Document section:
Sunday 25 March 2018

QE unwind, Libor and credit demand

For the most part in the West the governments have been the big borrowers in this cycle and the leveraged lenders to them have been banks; commercial and central. The Fed is now selling and that is acting as a transmission mechanism to tighten funding conditions and raise yields in some areas of fixed income. 


The problem some banks have now is negative carry assets and duration losses. DB as of last Dec, for example, seems to have a TSY/ agency portfolio yielding 1.4%, over EUR180bn of fixed-rate loans and overall a EUR630bn financial markets balance sheet. 




The Central Banks have a looming problem, perhaps in 2019 for the Fed, if they go to a neutral interest rate for the real economy they hike the interest bill on the host government (about $150bn cash interest I believe for every 100bps on sub-$4Tn Federal revenues) and cause duration losses for leveraged and real money holders of debt, including pensions and state pension systems. If they dont hike enough rates are still very loose for the real economy.

Exercise:
Answer the following from the text on QE unwind, Libor and credit demand.
(a) Who have for the most part been the big borrowers in the West in this cycle?
(b) What yield does DB's TSY/agency portfolio seem to have as of last December?
(c) What is said about rates if the Central Banks do not hike enough?

Records:
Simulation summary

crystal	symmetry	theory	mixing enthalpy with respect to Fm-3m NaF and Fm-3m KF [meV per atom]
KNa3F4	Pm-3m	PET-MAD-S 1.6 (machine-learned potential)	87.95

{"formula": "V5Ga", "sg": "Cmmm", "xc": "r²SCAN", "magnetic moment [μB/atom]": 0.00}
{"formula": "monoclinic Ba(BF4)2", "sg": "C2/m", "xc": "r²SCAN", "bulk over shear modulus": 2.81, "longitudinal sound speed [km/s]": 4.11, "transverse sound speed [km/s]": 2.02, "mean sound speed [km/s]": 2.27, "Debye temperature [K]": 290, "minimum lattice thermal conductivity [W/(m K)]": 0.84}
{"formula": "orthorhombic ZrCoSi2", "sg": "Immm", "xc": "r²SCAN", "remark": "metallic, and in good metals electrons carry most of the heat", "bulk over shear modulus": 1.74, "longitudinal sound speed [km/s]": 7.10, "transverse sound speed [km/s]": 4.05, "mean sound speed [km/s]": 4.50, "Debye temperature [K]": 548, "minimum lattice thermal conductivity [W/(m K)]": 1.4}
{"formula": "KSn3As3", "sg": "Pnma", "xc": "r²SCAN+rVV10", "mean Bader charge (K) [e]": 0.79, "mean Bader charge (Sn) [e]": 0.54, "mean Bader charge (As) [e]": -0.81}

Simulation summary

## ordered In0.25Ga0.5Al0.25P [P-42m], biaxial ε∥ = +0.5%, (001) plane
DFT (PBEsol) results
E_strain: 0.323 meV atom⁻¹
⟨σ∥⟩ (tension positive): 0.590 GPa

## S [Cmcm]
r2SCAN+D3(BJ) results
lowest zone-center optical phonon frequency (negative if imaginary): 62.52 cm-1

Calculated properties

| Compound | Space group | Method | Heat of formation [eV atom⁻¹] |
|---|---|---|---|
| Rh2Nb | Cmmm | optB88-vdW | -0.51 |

==

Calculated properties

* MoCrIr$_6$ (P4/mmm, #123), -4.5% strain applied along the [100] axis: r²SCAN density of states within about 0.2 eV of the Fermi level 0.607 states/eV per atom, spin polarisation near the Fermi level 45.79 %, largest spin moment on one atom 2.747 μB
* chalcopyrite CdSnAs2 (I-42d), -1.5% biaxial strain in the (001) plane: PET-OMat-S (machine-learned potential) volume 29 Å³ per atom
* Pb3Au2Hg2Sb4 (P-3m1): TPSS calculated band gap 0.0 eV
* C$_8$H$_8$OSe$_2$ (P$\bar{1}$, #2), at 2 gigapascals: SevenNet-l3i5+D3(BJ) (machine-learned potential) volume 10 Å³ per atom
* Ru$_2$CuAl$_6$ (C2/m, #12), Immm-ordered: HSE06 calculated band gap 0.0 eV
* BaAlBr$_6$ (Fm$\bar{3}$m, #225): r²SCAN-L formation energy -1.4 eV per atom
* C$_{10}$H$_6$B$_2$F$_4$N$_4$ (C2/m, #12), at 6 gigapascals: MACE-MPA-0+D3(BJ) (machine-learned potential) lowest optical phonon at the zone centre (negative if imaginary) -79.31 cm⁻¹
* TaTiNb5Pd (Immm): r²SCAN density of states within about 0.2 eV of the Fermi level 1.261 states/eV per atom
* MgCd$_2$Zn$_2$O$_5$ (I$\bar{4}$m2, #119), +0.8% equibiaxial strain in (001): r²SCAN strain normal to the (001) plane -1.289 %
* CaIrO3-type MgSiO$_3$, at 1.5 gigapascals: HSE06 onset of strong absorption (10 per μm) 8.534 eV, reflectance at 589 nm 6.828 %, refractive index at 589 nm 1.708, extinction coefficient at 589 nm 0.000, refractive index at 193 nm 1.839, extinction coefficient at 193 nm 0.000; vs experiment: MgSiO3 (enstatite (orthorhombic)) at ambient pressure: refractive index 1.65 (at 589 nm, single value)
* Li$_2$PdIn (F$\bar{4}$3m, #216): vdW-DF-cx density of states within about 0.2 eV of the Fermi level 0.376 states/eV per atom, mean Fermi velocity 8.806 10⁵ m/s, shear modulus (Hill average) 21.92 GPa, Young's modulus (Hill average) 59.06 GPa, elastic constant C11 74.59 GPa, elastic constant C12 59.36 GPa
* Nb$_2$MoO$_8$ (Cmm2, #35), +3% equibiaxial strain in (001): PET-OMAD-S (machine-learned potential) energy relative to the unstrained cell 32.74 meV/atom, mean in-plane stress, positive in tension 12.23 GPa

Answer to this exercise:
(a) The governments.
(b) 1.4%.
(c) Rates are still very loose for the real economy.